- [Problem description]:
Set out exactly every line of the entries below, starting at the line that holds "NbWHf2O8 [Pm] by" and stopping after the line that holds "gap 0.00 eV".

- [Dataset entries]:
>>>
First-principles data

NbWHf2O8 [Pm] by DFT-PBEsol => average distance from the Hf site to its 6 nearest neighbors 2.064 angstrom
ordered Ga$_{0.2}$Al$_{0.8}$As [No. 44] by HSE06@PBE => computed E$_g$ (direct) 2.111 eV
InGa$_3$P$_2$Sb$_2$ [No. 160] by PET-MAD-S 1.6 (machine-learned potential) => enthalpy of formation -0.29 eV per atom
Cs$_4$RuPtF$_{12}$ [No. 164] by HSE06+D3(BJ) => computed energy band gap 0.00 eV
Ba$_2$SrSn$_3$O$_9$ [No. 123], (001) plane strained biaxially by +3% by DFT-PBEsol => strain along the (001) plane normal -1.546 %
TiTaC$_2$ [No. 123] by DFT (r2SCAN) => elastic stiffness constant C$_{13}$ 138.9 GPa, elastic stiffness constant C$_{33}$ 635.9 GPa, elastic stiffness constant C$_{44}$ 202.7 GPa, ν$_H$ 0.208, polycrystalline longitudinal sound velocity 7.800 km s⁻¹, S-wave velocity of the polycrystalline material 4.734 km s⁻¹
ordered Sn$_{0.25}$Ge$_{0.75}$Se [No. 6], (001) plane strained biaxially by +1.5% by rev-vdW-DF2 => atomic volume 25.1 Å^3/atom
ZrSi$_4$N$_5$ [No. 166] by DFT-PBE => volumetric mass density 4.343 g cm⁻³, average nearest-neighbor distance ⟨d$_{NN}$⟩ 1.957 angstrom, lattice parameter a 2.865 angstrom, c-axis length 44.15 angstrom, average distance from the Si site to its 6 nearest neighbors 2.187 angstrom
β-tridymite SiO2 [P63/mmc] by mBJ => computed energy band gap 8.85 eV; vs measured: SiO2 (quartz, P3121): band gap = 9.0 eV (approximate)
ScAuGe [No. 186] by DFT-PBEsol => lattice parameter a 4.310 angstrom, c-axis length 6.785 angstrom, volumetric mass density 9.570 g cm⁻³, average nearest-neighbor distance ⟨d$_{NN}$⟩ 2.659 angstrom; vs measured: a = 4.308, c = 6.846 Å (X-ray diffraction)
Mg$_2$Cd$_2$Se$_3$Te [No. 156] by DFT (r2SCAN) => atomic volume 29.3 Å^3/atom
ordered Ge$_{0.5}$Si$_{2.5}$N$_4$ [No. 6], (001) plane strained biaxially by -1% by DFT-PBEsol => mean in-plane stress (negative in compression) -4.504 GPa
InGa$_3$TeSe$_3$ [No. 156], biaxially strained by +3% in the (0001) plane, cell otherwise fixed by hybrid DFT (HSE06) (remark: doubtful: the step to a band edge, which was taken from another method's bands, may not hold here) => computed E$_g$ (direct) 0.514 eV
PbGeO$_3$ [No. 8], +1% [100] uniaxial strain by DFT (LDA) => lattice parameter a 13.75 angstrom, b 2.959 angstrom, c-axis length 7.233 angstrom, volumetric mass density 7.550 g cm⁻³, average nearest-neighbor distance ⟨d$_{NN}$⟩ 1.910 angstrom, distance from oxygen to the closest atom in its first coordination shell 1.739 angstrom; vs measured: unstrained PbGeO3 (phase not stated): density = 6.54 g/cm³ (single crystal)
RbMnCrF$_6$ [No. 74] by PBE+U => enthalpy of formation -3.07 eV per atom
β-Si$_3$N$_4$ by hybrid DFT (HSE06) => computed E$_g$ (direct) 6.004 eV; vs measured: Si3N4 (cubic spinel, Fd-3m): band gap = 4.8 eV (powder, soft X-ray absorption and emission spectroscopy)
<<<
>>>
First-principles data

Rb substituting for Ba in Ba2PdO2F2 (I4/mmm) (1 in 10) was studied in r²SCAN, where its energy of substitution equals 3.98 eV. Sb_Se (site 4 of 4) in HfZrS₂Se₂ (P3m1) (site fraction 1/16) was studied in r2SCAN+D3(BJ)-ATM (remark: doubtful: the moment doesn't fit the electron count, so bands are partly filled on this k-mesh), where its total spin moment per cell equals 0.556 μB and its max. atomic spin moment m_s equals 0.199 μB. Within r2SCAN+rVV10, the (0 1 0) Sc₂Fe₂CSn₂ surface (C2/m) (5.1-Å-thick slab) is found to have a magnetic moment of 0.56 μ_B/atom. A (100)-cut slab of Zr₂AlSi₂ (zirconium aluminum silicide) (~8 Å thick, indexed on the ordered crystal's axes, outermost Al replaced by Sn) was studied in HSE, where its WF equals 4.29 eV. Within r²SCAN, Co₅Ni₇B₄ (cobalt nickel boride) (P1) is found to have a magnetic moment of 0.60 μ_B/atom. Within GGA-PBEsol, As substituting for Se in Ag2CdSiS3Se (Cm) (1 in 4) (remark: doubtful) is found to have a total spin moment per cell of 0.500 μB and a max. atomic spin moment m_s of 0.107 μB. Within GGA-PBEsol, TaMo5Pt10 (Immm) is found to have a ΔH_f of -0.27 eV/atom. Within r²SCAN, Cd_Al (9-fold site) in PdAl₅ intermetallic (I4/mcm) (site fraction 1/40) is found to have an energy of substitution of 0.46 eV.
<<<
- [Response box]:
NbWHf2O8 [Pm] by DFT-PBEsol => average distance from the Hf site to its 6 nearest neighbors 2.064 angstrom
ordered Ga$_{0.2}$Al$_{0.8}$As [No. 44] by HSE06@PBE => computed E$_g$ (direct) 2.111 eV
InGa$_3$P$_2$Sb$_2$ [No. 160] by PET-MAD-S 1.6 (machine-learned potential) => enthalpy of formation -0.29 eV per atom
Cs$_4$RuPtF$_{12}$ [No. 164] by HSE06+D3(BJ) => computed energy band gap 0.00 eV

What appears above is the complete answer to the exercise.